We are all so sad you are gone. We thought you were so strong and would always be here to lean on. We never knew the pain you kept buried so deep in your soul. Your mom sees now that you were never able to express many frustrations you kept bottled inside. She knows you wanted your marriage to work out and did not want to be separated from Xin. You didn't want Yin to be torn in two by a divorce like you were. You and Xin both needed to get some help with depression and being laid off in June didn't help matters. We don't agree with you shooting your wife, Xin and then yourself, but we forgive you. We know it was a terrible moment of insanity. We all thought the worst was behind you once you moved to Houston with your dad's help. We're sorry Xin hated the cute house that was your grandfather's and the neighborhood. Things didn't turn out as expected.

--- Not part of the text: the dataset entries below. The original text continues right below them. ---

Computed values

PBE predicts that YGaAl2N4 (P3m1) has a hole mass (harmonic mean over directions) of 0.885 m_e.

PW91 gives CoRh (R-3m) (+1.2% biaxial strain in the (11-20) plane) a density of states within about 0.2 eV of the Fermi level of 1.565 states/eV per atom, a mean Fermi velocity of 3.424 10⁵ m/s, a spin polarisation near the Fermi level of -27.74 %, a largest spin moment on one atom of 1.830 μB, an energy relative to the unstrained cell of 4.590 meV/atom and a mean in-plane stress, positive in tension of 4.766 GPa.

SCAN predicts that Co4GeSi3 (R3) (-2.25% biaxial strain in the (0001) plane) has an energy relative to the unstrained cell of 14.54 meV/atom and a mean in-plane stress, positive in tension of -10.60 GPa.

PBE gives YTaO4 (Cmmm) (remark: doubtful: it includes the strain energy of another functional's geometry) an energy of formation of -3.1 eV per atom. In experiments on YTaO4 (M' monoclinic, P2/c), the formation enthalpy is -2067 kJ/mol (powder, 298 K, oxide melt solution calorimetry with literature oxide enthalpies).

r2SCAN predicts that TaVC2 (P-6) (+2.4% biaxial strain in the (11-20) plane, other dimensions held) (remark: doubtful: the average over energy may be far from the value at the Fermi level itself, and can even change the other way) has a density of states within about 0.4 eV of the Fermi level of 0.472 states/eV per atom.

MS2 predicts that SnGe2SiO8 (C2/m) (+1% biaxial strain in the (001) plane, other dimensions held) has a mean electron mass of 0.24 electron masses.

r2SCAN gives AgTaO3 (silver tantalate) (Pm-3m) (-3% biaxial strain in the (001) plane, other dimensions held) an energy relative to the unstrained cell of 46.20 meV/atom and a mean in-plane stress, positive in tension of -20.78 GPa.

revPBE predicts that Sc2ZnO4 (Fd-3m) has a hole mass (harmonic mean over directions) of 0.965 m_e.

PBEsol gives HfTiSi2 (Pmc21) (-3% uniaxial strain along [010], other dimensions held) a mean distance to the nearest neighbour of 2.488 Å, a shortest distance from Ti to its first shell of neighbours of 2.587 Å and a longest distance from Ti to its first shell of neighbours of 2.754 Å.

RPBE predicts that FeMn3P4 (Pm) has a density of states within about 0.2 eV of the Fermi level of 0.581 states/eV per atom, a spin polarisation near the Fermi level of -54.09 % and a largest spin moment on one atom of 1.610 μB.

PBE predicts that PbCs2GeI6 (P4/mmm) (at 6 GPa) has a volume of 39 Å³ per atom.

MACE-MPA-0 (machine-learned potential) predicts that In5PAs2Sb2 (R3m) (+1% biaxial strain in the (0001) plane) has a volume of 32 Å³ per atom.

PBEsol gives In2CaTe4 (I-4) a mean electron mass of 0.27 electron masses.

PBE+D3(BJ) predicts that monoclinic rubidium dihydrogen phosphate (P2_1/c) (remark: doubtful: it includes the strain energy of another functional's geometry) has an energy of formation of -1.9 eV per atom. Measurements on RbH2PO4 (I-42d) find a formation enthalpy of -1569.7 kJ/mol (298 K).

PET-OMat-S (machine-learned potential) gives hcp silver (+2.4% biaxial strain in the (10-10) plane) (remark: without LO-TO splitting) a top optical phonon of 139 cm⁻¹.

LDA gives CdI2-type tin diselenide (-2.25% uniaxial strain along [1-100], other dimensions held) an energy relative to the unstrained cell of 4.777 meV/atom and a uniaxial stress, positive in tension of -2.661 GPa.

PET-MAD-S 1.6 (machine-learned potential) predicts that C15 Laves phase BaPd2 (Fd-3m) (+0.8% biaxial strain in the (001) plane) has an energy relative to the unstrained cell of 0.232 meV/atom and a mean in-plane stress, positive in tension of 0.282 GPa.

PBE gives CuAgCeGe2 (I-4m2) (+1% biaxial strain in the (001) plane) a calculated band gap of 0.0 eV.

r2SCAN gives VMo3S7Se (P3m1) a net moment of 0.1 μB per atom.

PBEsol gives C2SiN4 (Pm) a mean distance from the C site to its 4 nearest neighbours of 1.517 Å.

PBEsol gives Sn3CuAu2 (P6_3/mcm) (+2% biaxial strain in the (0001) plane) a lattice constant a of 7.513 Å, a lattice constant c of 5.333 Å, a density of 10.36 g/cm³, a mean distance to the nearest neighbour of 2.688 Å, a shortest distance from Cu to its first shell of neighbours of 2.667 Å and a longest distance from Cu to its first shell of neighbours of 2.710 Å.

r2SCAN gives AlScN2 (P4/mmm) (-1.6% biaxial strain in the (110) plane) a calculated band gap of 1.1 eV.

r2SCAN+rVV10 predicts that SnSi3O8 (C2) has a mean electron mass of 0.72 electron masses.

PBE predicts that Ba2HfS4 (I4/mmm) (-0.75% biaxial strain in the (100) plane) (remark: doubtful) has a shortest distance from Ba to its first shell of neighbours of 3.054 Å.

DFT results

Ba4ScPb3O12 (Im-3m), As_Pb center, substitution level 1/6 / PET-OMat-S (machine-learned potential) / substitution energy -2.69 eV
La2Pt4Al3Si (P-4m2), Au substituting for Pt (site 1 of 3), 1 in 16 / PET-OMat-S (machine-learned potential) / substitution energy 0.89 eV
In2AlAs3 (P63mc), Zn_In center (site 1 of 2), substitution level 1/16 / r²SCAN+D3(BJ) / substitution energy 0.63 eV
Sr5Se4Te (I4/m), S_Se center, substitution level 1/16 / vdW-DF3-opt2 (remark: doubtful: it includes the strain energy of another functional's geometry) / substitution energy -0.25 eV
TaCoCuAl (P4mm), Ir substituting for Co, 1 in 8 / r²SCAN+rVV10 / substitution energy -0.98 eV
Sr2Zn5Sn3 (Cmm2), Ca_Sr center (next to 4 Sn and 12 Zn), substitution level 1/6 / BEEF-vdW (remark: doubtful: it includes the strain energy of another functional's geometry) / substitution energy 0.32 eV
cubic Gd2O3, Mo_Gd center (site 2 of 2), substitution level 1/16 / HSE / substitution energy 5.74 eV
Mg6Rh2Pd (P-3m1), Ag_Mg center (next to 3 Mg, 1 Pd and 3 Rh), substitution level 1/24 / HSE / substitution energy 0.56 eV
Pd4Ag (C2/m), In substituting for Pd (next to 4 Ag and 8 Pd), 1 in 28 / r²SCAN / substitution energy -1.87 eV
LiScPdSn (F-43m), Pb_Sn center, substitution level 1/8 / LDA (remark: doubtful: it includes the strain energy of another functional's geometry) / substitution energy 0.75 eV
Ir2Pt (Cmcm), Zn_Pt center, substitution level 1/12 / GGA-PBEsol / substitution energy -0.45 eV
NbTi3O8 (Pmm2), F substituting for O (site 2 of 6), 1 in 16 / HSE (remark: doubtful: it includes the strain energy of another functional's geometry) / substitution energy 0.79 eV
CoWP2 (P63/mmc), Cu substituting for Co, 1 in 8 / MACE-MPA-0 (machine-learned potential) / substitution energy 1.33 eV
Mn2FeGaC (P2/m), N substituting for C, 1 in 6 / GGA-PBEsol (remark: doubtful: it relaxed to a cell whose proportions differ from the given one's by over 8%) / substitution energy -1.08 eV
BaSrMnO4 (I4mm), Pb_Sr center, substitution level 1/4 / GGA-PBEsol / substitution energy 4.00 eV
Ca2IrNiO6 (C2/m), Ru_Ir center, substitution level 1/4 / r²SCAN / substitution energy -0.84 eV
InSiTe3 (P-31m), Fe_In center, substitution level 1/6 / mBEEF (remark: doubtful: it includes the strain energy of another functional's geometry) / substitution energy 1.25 eV
VWCr2 (P4/mmm), Hf_W center, substitution level 1/8 / r²SCAN+SOC / substitution energy 0.96 eV
wurtzite ZnSe (P63mc), Sc_Zn center, substitution level 1/24 / HSE (remark: doubtful: it includes the strain energy of another functional's geometry) / substitution energy -0.42 eV
MgV2HfO6 (R3), Ta_Hf center, substitution level 1/4 / GGA-PBEsol / substitution energy 2.06 eV
ε-InSe, Mo_In center (site 2 of 2), substitution level 1/16 / r²SCAN+rVV10 (remark: doubtful) / substitution energy 2.85 eV
InAl2NAs2 (Cm), Si substituting for N, 1 in 6 / MACE-MPA-0 (machine-learned potential) / substitution energy 2.23 eV
γ-MoC, Au_Mo center, substitution level 1/18 / MACE-MPA-0 (machine-learned potential) / substitution energy 4.20 eV
RbKAu2S2 (Amm2), As_S center (6-fold site), substitution level 1/8 / r²SCAN+D3(BJ) / substitution energy 1.77 eV
t-LaNbO4, Zn_Nb center, substitution level 1/10 / GGA-PBEsol / substitution energy 11.05 eV
tetragonal PbTiO3 (P4mm), Hf_Pb center, substitution level 1/8 / HSE (remark: doubtful: it includes the strain energy of another functional's geometry) / substitution energy -2.13 eV
YCo2Ge2 (Cmme), Al substituting for Co (5-fold site), 1 in 12 / MACE-MPA-0 (machine-learned potential) / substitution energy 0.68 eV
ScPt2Si2 (P4/nmm), Ta substituting for Sc, 1 in 8 / GGA-PBEsol / substitution energy 2.12 eV
TiS3 (P21/m), La substituting for Ti, 1 in 8 / rVV10 / substitution energy -0.30 eV
Ba4Nb2O9 (P63/m), Sr substituting for Ba (site 3 of 3), 1 in 8 / HSE / substitution energy -0.12 eV
CsCeCdSe3 (Cmcm), Rb substituting for Cs, 1 in 6 / GGA-PBEsol / substitution energy 0.20 eV
YAg6Al4 (P-6m2), In_Ag center (11-fold site), substitution level 1/18 / GGA-PBEsol / substitution energy 0.32 eV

We all wish we could have helped somehow. We wish we could have known how tired and stressed out you both were from all the moves and life transitions. We miss you and your wonderful quick sense of humor and smile. You always said what was on your mind, but never the hurt that was in your heart. You were a one of a kind and will never be forgotten. Sometimes I hear a song on the radio and it reminds me of you. I can't help but tear up. You were like the big brother I always wanted. Cliff and I have so many fond memories of you and crazy things we used to do before we had kids. We all loved and adored you. We always will.
(Top photo: You and my two boys in 2008 after a fun visit at your place in Austin; Bottom photo: my sister, Heidi and Yin at your dad's house in Houston after your memorial service.)